A Democracy … Without Its Citizens
Modern democracy is an odd thing. This is how it works in Britain.
The political parties nominate their candidates for the 650 constituencies, tending to give the folk who they like those contests which are easier to win (known as ‘safe seats’). As a first step, we as citizens don’t choose who stands for election. Political parties do that.
The candidates then campaign, making more promises and commitments than they can keep track of. Many of these are sensible, many are not. Some are honest commitments, some are plain lies. My point? We are hit with an enormous firehose of information, both real and fake, scattered in hundreds of places … upon which we rely when voting.
Now, suppose our candidate wins the election. First, they cannot be removed from their job for at least four years. We cannot fire them if they don’t show up for work for a year. Further, the MP has practically no resources to deliver their promises or commitments, however caveated they were. MPs can shine a light on issues, dig into the public sector and expedite stuff. They have however almost no cash resources and don’t determine policy.

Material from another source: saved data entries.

Simulation summary

| formula | space group | system | method | remark | surface energy σ [J/m2] |
|---|---|---|---|---|---|
| Na2TlPS4 | I-42m | (100) face, film 3.5 angstroms in thickness | PET-OMat-S (machine-learned potential) | - | 0.27 |
| La4Ag3Cu | P4/mmm | (110) face, film 10.5 angstroms in thickness | LDA | doubtful: it includes the strain energy of another functional's geometry | 0.90 |
| Cs3Ag2Cl3Br2 | I4/mmm | (100) surface, 7.7 Å film | PET-OMAD-S (machine-learned potential) | - | 0.15 |
| HfPdCu | I4mm | (110) face, film 7.1 angstroms in thickness | GGA-PBEsol | - | 1.76 |
| Hf3Fe2Cu | P4/mmm | (110) face, film 10.9 angstroms in thickness | r²SCAN | - | 2.16 |
| Li2CdSiS4 | I-4 | (100) face, film 14.0 angstroms in thickness | HISS | doubtful: it includes the strain energy of another functional's geometry | 0.59 |
| Ti5NbCo6 | Immm | (001) face, film 11.7 angstroms in thickness | GGA-PBEsol | - | 2.42 |
| Y4ZnGa3 | Imm2 | (100) surface, 9.9 Å film | PET-OMAD-S (machine-learned potential) | - | 1.13 |
| InAlAs2 | P3m1 | (11-20) face, film 16.6 angstroms in thickness | LDA | doubtful: it includes the strain energy of another functional's geometry | 0.65 |
| Ti4TaRu | C2/m | (110) face, film 11.6 angstroms in thickness | MACE-MPA-0 (machine-learned potential) | - | 1.99 |
| Cd5STe4 | Imm2 | (100) face, film 6.7 angstroms in thickness | WC | doubtful: it includes the strain energy of another functional's geometry | 0.37 |
| La3Sb | Pm-3m | (111) surface, 8.5 Å film | HSE | doubtful: it includes the strain energy of another functional's geometry | 0.76 |
| Ca3InN3 | P63/m | (0001) face, film 10.0 angstroms in thickness | PET-MAD-S 1.6 (machine-learned potential) | - | 0.62 |
| BaPtZn3 | Cmc21 | (110) face, film 8.1 angstroms in thickness | GGA-PBEsol | - | 0.78 |
| In2GaTe2Se | I4mm | (100) surface, 4.2 Å film | r²SCAN | - | 0.17 |
| Zr2Zn3 | Fdd2 | (100) face, film 9.3 angstroms in thickness | r2SCAN+rVV10 | - | 2.06 |
| TiIr2RhAl4 | R-3m | (11-20) face, film 10.7 angstroms in thickness | LDA | not the ground state; doubtful: it includes the strain energy of another functional's geometry | 1.97 |
| Ca6O5F | C2/m | (010) face, film 15.2 angstroms in thickness | r2SCAN+D3(BJ) | - | 1.43 |
| AuAg4In | Cmmm | (100) face, film 4.1 angstroms in thickness | PET-OMat-S (machine-learned potential) | - | 0.76 |
| Ti2VSi2Ge | Cmmm | (010) face, film 6.4 angstroms in thickness | r2SCAN+rVV10 | doubtful | 1.30 |
| TlMnSbI6 | P312 | (11-20) face, film 15.0 angstroms in thickness | GGA-PBEsol | - | 0.14 |
| Zn5S4Te | I-4 | (100) surface, 8.7 Å film | GGA-PBEsol | - | 0.91 |
| GePbC | P-3m1 | (11-20) face, film 5.8 angstroms in thickness | PET-MAD-S 1.6 (machine-learned potential) | - | 0.96 |
| PdCo2NiGe2 | P3m1 | (11-20) face, film 8.0 angstroms in thickness | optB86b-vdW | doubtful: it includes the strain energy of another functional's geometry | 1.74 |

Their biggest influence is in selecting the Prime Minister, who in turn chooses the executive, the its priorities, policies, allocation of resources, top appointments … in effect, the MPs chose the person in charge. The MPs that got him in, now tow his line, partly to be rewarded with a favour or a fancy job in government.
It’s possible that the lucky MP’s role in the executive allows the opportunity to fulfill earlier promises … which in any case are forgotten before the next election and are not legally binding. An MP can promise tax cuts, be lucky to become the Chancellor of the Exchequer, and then raise taxes. Remember, the PM decides policy, priorities and resource allocation.
MPs from other parties, those that are not the PM’s, are not only essentially penniless but have no prospect of being in the executive, and thus are denied even the sliver of a possibility to fulfill their promises and commitments.
Democracy’s essence is power to the citizen body. It’s beyond a stretch to suggest that the British political system gives power to the people. If we’re holding a modicum of truth, we should recognise that the British people don’t drive their government. We don’t even own the government’s key objectives or priorities.
To this mess, let’s add some contemporary spice. Boris Johnson was elected by 23,716 of the citizen body. In other words, 0.03% of Britons voted him in. According to YouGov, 33% of Britons like him … which means 67% don’t, no doubt because he lied a lot during the Brexit campaign. And he’s now leading the government during one of its most constitutionally sensitive and impactful moments in centuries.
If this is modern democracy, we need to do some hard thinking.